Japan is planning to sell 260,000 kilolitres (kl), or 1.64 million barrels, of crude oil from its emergency reserves on March 9 in line with its pledge to a US-led move to release reserves to cool off rising oil prices.
The country’s industry ministry said on Wednesday that 110,000 kl will be sold from its Tomakomai-tobu tank in northern Japan and about 150,000 kl from Japanese refiner Eneos Kiire tank in southern Japan. Deliveries will be available to winning bidders as of April 20.
Japan depends on imports for virtually all of its energy resources, despite being the fifth-largest consumer of energy in the world. Japanese private companies, including refiners, hold about 175 million barrels of crude and oil products as part of the Strategic Petroleum Reserve (SPR), enough for around 90 days’ consumption, according to state agency Jogmec.
The sales are part of an earlier US move to release 50 million barrels of oil from the country’s Strategic Petroleum Reserves (SPR), the largest petroleum stockpile in the world used for emergencies.
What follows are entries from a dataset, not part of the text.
First-principles data

At the HSE06 level, NaAgF6 [R-3, #148] (+1% axial strain in the [1-100] direction) shows a calculated min. direct gap of 3.621 eV.
At the evGW@r2SCAN level, Pb6S5Te [C2/m, #12] shows a calculated min. direct gap of 0.763 eV.
At the AM05 level, Ti2PtNiGe2 [R3m] (-2% uniaxial strain along [0001]) shows a calculated min. direct gap of 1.212 eV.
At the LDA level, ThTlInF6 [P-6, #174] shows a calculated min. direct gap of 2.574 eV.
According to HSE06, antifluorite Li2Te [Fm-3m] (-0.5% biaxial strain in the (001) plane) has a calculated min. direct gap of 4.068 eV, an elastic strain energy of 0.197 meV atom⁻¹ and a half-trace of the in-plane stress tensor (compression negative) of -0.280 GPa.
When SrCl2 (Fm-3m) is measured, the band gap is 7.5 eV. At the SG4 level, fluorite-type strontium chloride [Fm-3m, #225] shows a calculated min. direct gap of 5.506 eV.
At the r2SCAN level, K2CdSnS4 [I-42m, #121] (at 1.5 GPa) shows a calculated min. direct gap of 2.791 eV.
According to DD-PBE0, Ga2Al2P3Sb [Amm2] has a calculated min. direct gap of 0.759 eV.
At the HSE06 level, MgCd3SeTe3 [P3m1] (+0.75% uniaxial strain along [11-20]) shows a calculated min. direct gap of 1.389 eV, an elastic strain energy of 0.232 meV atom⁻¹ and a uniaxial stress (tension positive) of 0.297 GPa.
At the PBE0 level, SiN3Cl [P21/m, #11] shows a calculated min. direct gap of 3.851 eV.
According to HSE06, BaWF6 [R-3m, #166] (in the BaPbF6 lattice) (remark: doubtful: a missing or small moment may come from starting with too little spin, or none) has a calculated min. direct gap of 1.577 eV.
According to HISS, silver cadmium iodide (Ag2CdI4) [I-42m, #121] ((100) biaxial strain, ε = -2.4%) has a calculated min. direct gap of 3.348 eV, an elastic strain energy of 2.121 meV atom⁻¹ and a half-trace of the in-plane stress tensor (compression negative) of -0.372 GPa.
According to DD-r2SCANH, Mg2Ga3AlO8 [R3m, #160] has a calculated min. direct gap of 6.610 eV.
In the lab, unstrained SrO (NaCl structure, Fm-3m) shows a smallest direct gap of 5.79 eV (2 K, at X). At the HSE06 level, rock-salt strontium oxide [Fm-3m, #225] ((110) biaxial strain, ε = +2.4%) shows a calculated min. direct gap of 4.868 eV.
At the LDA (VWN) level, Cd2SnO4 [Pbam] shows a calculated min. direct gap of 0.512 eV.
At the HISS+SOC level, ordered Hg0.6Zn0.4S [R3m, #160] (in the Hg3Zn2Se5 lattice) shows a calculated min. direct gap of 1.135 eV.
According to GW (G₀W₀@PBE), vacancy-ordered double perovskite rubidium hexabromotellurate has a calculated min. direct gap of 3.509 eV.
As measured, BiInS3 (Pnma) has a band gap of 1.3 eV (film, 500 nm, optical absorption). According to HSE06, BiInS3 [P21/m, #11] ((010) biaxial strain, ε = -0.8%) has a calculated min. direct gap of 2.315 eV.
At the PBEsol level, MgTlO6I [P312, #149] shows a calculated min. direct gap of 0.663 eV.
At the r2SCAN level, Ga4N3P [Pm, #6] (in the Al4N3P lattice) (remark: doubtful: the gap is so narrow that the bands may be crossed or inverted) shows a calculated min. direct gap of 0.116 eV.
According to HSE06, Hg8S6TeSe [Pm, #6] has a calculated min. direct gap of 0.253 eV.
According to HSE06, Sc3AlN4 [R-3m] has a calculated min. direct gap of 2.659 eV.
At the sX-LDA level, LaBiO2Te [I4mm, #107] shows a calculated min. direct gap of 1.674 eV.
According to r2SCAN+D3(BJ), AlAsS3Se [P1, #1] has a calculated min. direct gap of 1.806 eV.
Experimentally, Al2Se3 (defect wurtzite, P63mc) has a band gap of 3.1 eV (300 K). At the HSE06+D3(BJ) level, aluminum selenide (Al2Se3) [P3m1, #156] shows a calculated min. direct gap of 2.691 eV.
According to LDA, SrCaMgAsP [Cmc21] has a calculated min. direct gap of 1.084 eV.
According to GLLB-SC, ordered Sc0.5Al0.5N [P3m1, #156] (-1.5% axial strain in the [11-20] direction) has a calculated min. direct gap of 5.639 eV.
According to HSE06+D3(BJ), GeAlSbSe [P3m1] has a calculated min. direct gap of 1.112 eV and a harmonic mean of the directional hole effective masses of 0.257 m0.
According to r2SCAN0, Ga3NAs2 [I-4m2, #119] ((001) biaxial strain, ε = +1.5%) has a calculated min. direct gap of 1.194 eV.
According to HSE06, ScAl4P3Se3 [Pmm2, #25] has a calculated min. direct gap of 1.350 eV.
At the DD-r2SCANH level, ordered Mg0.75Zn0.25Se [Amm2, #38] ((010) biaxial strain, ε = -2%) shows a calculated min. direct gap of 4.096 eV.
In experiments on unstrained WS2 (3R, R3m), the smallest direct gap is 2.06 eV (77 K, A exciton transition energy, exciton binding not added). According to GFN1-xTB (tight binding), rhombohedral tungsten disulfide ((0001) biaxial strain, ε = +1.2%) (remark: doubtful: it relaxed to a cell whose proportions differ from the given one's by over 8%) has a calculated min. direct gap of 1.995 eV.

Computed values

crystal & system & theory & remark & result \\
\hline
B solute at the Rh Σ5(210)[001] STGB (fcc) & interstitial, 1.24 solute atoms per nm² & PBEsol + Landauer transport & the same calculation in r2SCAN missed its lab check on pure metals' clean boundaries; may not be converged & increase in resistance-area product over the clean boundary 0.011 fΩ m²; AR 0.328 fΩ m²; 1 − T̄ (T̄ = mean electron transmission probability) 43.4 %; Landauer conductance per unit area 1.323 ×10¹⁵ S/m² \\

The move came after US President Joe Biden had repeatedly asked OPEC+ producers to increase the group’s collective output to provide additional market supply to lower crude prices.
However, the group did not relent to his demands and agreed to adhere to the cartel’s production pact of 400,000 barrels per day (bpd) in December last year and in January and February this year.
The US SPR sales later led to a coordinated effort with other major energy-consuming nations in releasing reserves in China, India, Japan, South Korea and the UK.